» **Brief**
Below are records; repeat them all exactly.

» **Input material**
Calculated properties

PBEsol gives Cu4ZnAl (space group C2/m) a density of states within about 0.2 eV of the Fermi level of 0.273 states/eV per atom, a shear modulus (Hill average) of 43.59 GPa, a Young's modulus (Hill average) of 118.9 GPa, a Poisson's ratio (Hill average) of 0.364, a longitudinal speed of sound in a polycrystal of 5.078 km/s and a transverse speed of sound in a polycrystal of 2.345 km/s.

HSE06 predicts that In2AlAsSb2 (space group P3m1) has a calculated band gap of 0.2 eV.

OFR2 gives NbRuP (space group F-43m) a calculated smallest direct gap of 1.663 eV.

PBEsol+D3(BJ) predicts that LaCuO2 (space group P63/mmc) has a volume of 17 Å³ per atom. As measured, LaCuO2 (R-3m) has a volume of 18.10 Å³/atom (diffraction).

PBEsol gives In2PbBr2I2 (space group C2/m) (+1.6% equibiaxial strain in (100)) (remark: without LO-TO splitting) a highest zone-center phonon of 113 cm⁻¹.

r²SCAN predicts that Pb5Se3Te2 (space group R3m) has a density of 6.179 g/cm³, a mean distance to the nearest neighbour of 2.920 Å, a lattice constant a of 4.279 Å, a lattice constant c of 77.68 Å and a mean distance from the Pb site to its 4 nearest neighbours of 3.097 Å.

PET-OMat-S (machine-learned potential) gives MoAlB4 (space group P6/mmm) (-0.8% axial strain in the [1-100] direction) an energy relative to the unstrained cell of 0.912 meV/atom and a uniaxial stress, positive in tension of -4.396 GPa.

HSE06 predicts that InB3P2Sb2 (space group C2) has a calculated band gap of 0.6 eV.

r2SCAN+SOC predicts that LaCuGa (space group Imm2) has a density of states within about 0.4 eV of the Fermi level of 0.531 states/eV per atom.

PBEsol predicts that Na2MgI4 (space group I4/mmm) has an electron effective mass of 0.49 electron masses.

SevenNet-l3i5 (machine-learned potential) predicts that Hf4CoAg (space group P4/mmm) has a volume of 19 Å³ per atom.

DD-RSH-CAM gives BaAl2O4 (space group Ama2) (+2% equibiaxial strain in (001), other strain components zero) a calculated band gap of 7.7 eV. Experiment gives BaAl2O4 (P63) an optical gap of 6.5 eV (roughly, at 10 K, by ultraviolet excitation spectroscopy, on a powder).

r²SCAN predicts that BaO3 (space group Aea2) has a lowest optical phonon at the zone centre (negative if imaginary) of 43.64 cm⁻¹, a mean electronic relative permittivity of 2.981 and a long-wavelength refractive index (mean over directions) of 1.726.

HSE06 gives Mg2CdHgS3Se (space group Pm) a lowest optical phonon at the zone centre (negative if imaginary) of 32.21 cm⁻¹.

CAM-B3LYP predicts that Mg2BrI3 (space group Pm) has a calculated band gap of 7.3 eV.

r²SCAN gives stannite-type Cu2HgSiTe4 (+0.8% axial strain in the [100] direction) a lattice constant c of 11.80 Å, a density of 6.405 g/cm³, a mean distance to the nearest neighbour of 2.598 Å, a shortest distance from Cu to its first shell of neighbours of 2.573 Å, a longest distance from Cu to its first shell of neighbours of 2.575 Å and a mean transverse strain of -0.285 %. In the lab, unstrained Cu2HgSiTe4 (stannite, I-42m) shows a = 6.092, c = 11.831 Å (300 K). In the lab, unstrained Cu2HgSiTe4 (tetragonal, I-42m) shows a density of 6.5416 g/cm³ (calculated from X-ray cell).

SCAN gives NbIr3 (space group P63/mmc) a density of states within about 0.2 eV of the Fermi level of 0.293 states/eV per atom.

SG4 gives Hf7Ir (space group I4/mmm) a formation energy of -0.1 eV per atom.

HSE06 gives Rb2SCl4IBr (space group I4mm) a calculated band gap of 2.2 eV.

HSE06+BSE predicts that Rb3SeO4H (space group P-43m) (on the lattice of Cs3SeO4H) has a binding energy of the lowest direct exciton of 2.082 eV and an energy of the lowest bright exciton of 3.302 eV.

PET-OMAD-S (machine-learned potential) predicts that rock salt BaTe has a longitudinal speed of sound in a polycrystal of 3.114 km/s, a transverse speed of sound in a polycrystal of 1.728 km/s and an elastic Debye temperature of 165.0 K.

HSE06 gives MgCd4SeTe4 (space group R3m) a calculated smallest direct gap of 1.356 eV.

PBEsol gives ZnPdCuSn (space group I-4m2) an elastic Debye temperature of 258.2 K.

SG4 gives Sr2CaGeO (space group P4/mmm) a highest zone-centre vibration of the computed cell of 375.2 cm⁻¹.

» **Exercise result**
Calculated properties

PBEsol gives Cu4ZnAl (space group C2/m) a density of states within about 0.2 eV of the Fermi level of 0.273 states/eV per atom, a shear modulus (Hill average) of 43.59 GPa, a Young's modulus (Hill average) of 118.9 GPa, a Poisson's ratio (Hill average) of 0.364, a longitudinal speed of sound in a polycrystal of 5.078 km/s and a transverse speed of sound in a polycrystal of 2.345 km/s.

HSE06 predicts that In2AlAsSb2 (space group P3m1) has a calculated band gap of 0.2 eV.

OFR2 gives NbRuP (space group F-43m) a calculated smallest direct gap of 1.663 eV.

PBEsol+D3(BJ) predicts that LaCuO2 (space group P63/mmc) has a volume of 17 Å³ per atom. As measured, LaCuO2 (R-3m) has a volume of 18.10 Å³/atom (diffraction).

PBEsol gives In2PbBr2I2 (space group C2/m) (+1.6% equibiaxial strain in (100)) (remark: without LO-TO splitting) a highest zone-center phonon of 113 cm⁻¹.

r²SCAN predicts that Pb5Se3Te2 (space group R3m) has a density of 6.179 g/cm³, a mean distance to the nearest neighbour of 2.920 Å, a lattice constant a of 4.279 Å, a lattice constant c of 77.68 Å and a mean distance from the Pb site to its 4 nearest neighbours of 3.097 Å.

PET-OMat-S (machine-learned potential) gives MoAlB4 (space group P6/mmm) (-0.8% axial strain in the [1-100] direction) an energy relative to the unstrained cell of 0.912 meV/atom and a uniaxial stress, positive in tension of -4.396 GPa.

HSE06 predicts that InB3P2Sb2 (space group C2) has a calculated band gap of 0.6 eV.

r2SCAN+SOC predicts that LaCuGa (space group Imm2) has a density of states within about 0.4 eV of the Fermi level of 0.531 states/eV per atom.

PBEsol predicts that Na2MgI4 (space group I4/mmm) has an electron effective mass of 0.49 electron masses.

SevenNet-l3i5 (machine-learned potential) predicts that Hf4CoAg (space group P4/mmm) has a volume of 19 Å³ per atom.

DD-RSH-CAM gives BaAl2O4 (space group Ama2) (+2% equibiaxial strain in (001), other strain components zero) a calculated band gap of 7.7 eV. Experiment gives BaAl2O4 (P63) an optical gap of 6.5 eV (roughly, at 10 K, by ultraviolet excitation spectroscopy, on a powder).

r²SCAN predicts that BaO3 (space group Aea2) has a lowest optical phonon at the zone centre (negative if imaginary) of 43.64 cm⁻¹, a mean electronic relative permittivity of 2.981 and a long-wavelength refractive index (mean over directions) of 1.726.

HSE06 gives Mg2CdHgS3Se (space group Pm) a lowest optical phonon at the zone centre (negative if imaginary) of 32.21 cm⁻¹.

CAM-B3LYP predicts that Mg2BrI3 (space group Pm) has a calculated band gap of 7.3 eV.

r²SCAN gives stannite-type Cu2HgSiTe4 (+0.8% axial strain in the [100] direction) a lattice constant c of 11.80 Å, a density of 6.405 g/cm³, a mean distance to the nearest neighbour of 2.598 Å, a shortest distance from Cu to its first shell of neighbours of 2.573 Å, a longest distance from Cu to its first shell of neighbours of 2.575 Å and a mean transverse strain of -0.285 %. In the lab, unstrained Cu2HgSiTe4 (stannite, I-42m) shows a = 6.092, c = 11.831 Å (300 K). In the lab, unstrained Cu2HgSiTe4 (tetragonal, I-42m) shows a density of 6.5416 g/cm³ (calculated from X-ray cell).

SCAN gives NbIr3 (space group P63/mmc) a density of states within about 0.2 eV of the Fermi level of 0.293 states/eV per atom.

SG4 gives Hf7Ir (space group I4/mmm) a formation energy of -0.1 eV per atom.

HSE06 gives Rb2SCl4IBr (space group I4mm) a calculated band gap of 2.2 eV.

HSE06+BSE predicts that Rb3SeO4H (space group P-43m) (on the lattice of Cs3SeO4H) has a binding energy of the lowest direct exciton of 2.082 eV and an energy of the lowest bright exciton of 3.302 eV.

PET-OMAD-S (machine-learned potential) predicts that rock salt BaTe has a longitudinal speed of sound in a polycrystal of 3.114 km/s, a transverse speed of sound in a polycrystal of 1.728 km/s and an elastic Debye temperature of 165.0 K.

HSE06 gives MgCd4SeTe4 (space group R3m) a calculated smallest direct gap of 1.356 eV.

PBEsol gives ZnPdCuSn (space group I-4m2) an elastic Debye temperature of 258.2 K.

SG4 gives Sr2CaGeO (space group P4/mmm) a highest zone-centre vibration of the computed cell of 375.2 cm⁻¹.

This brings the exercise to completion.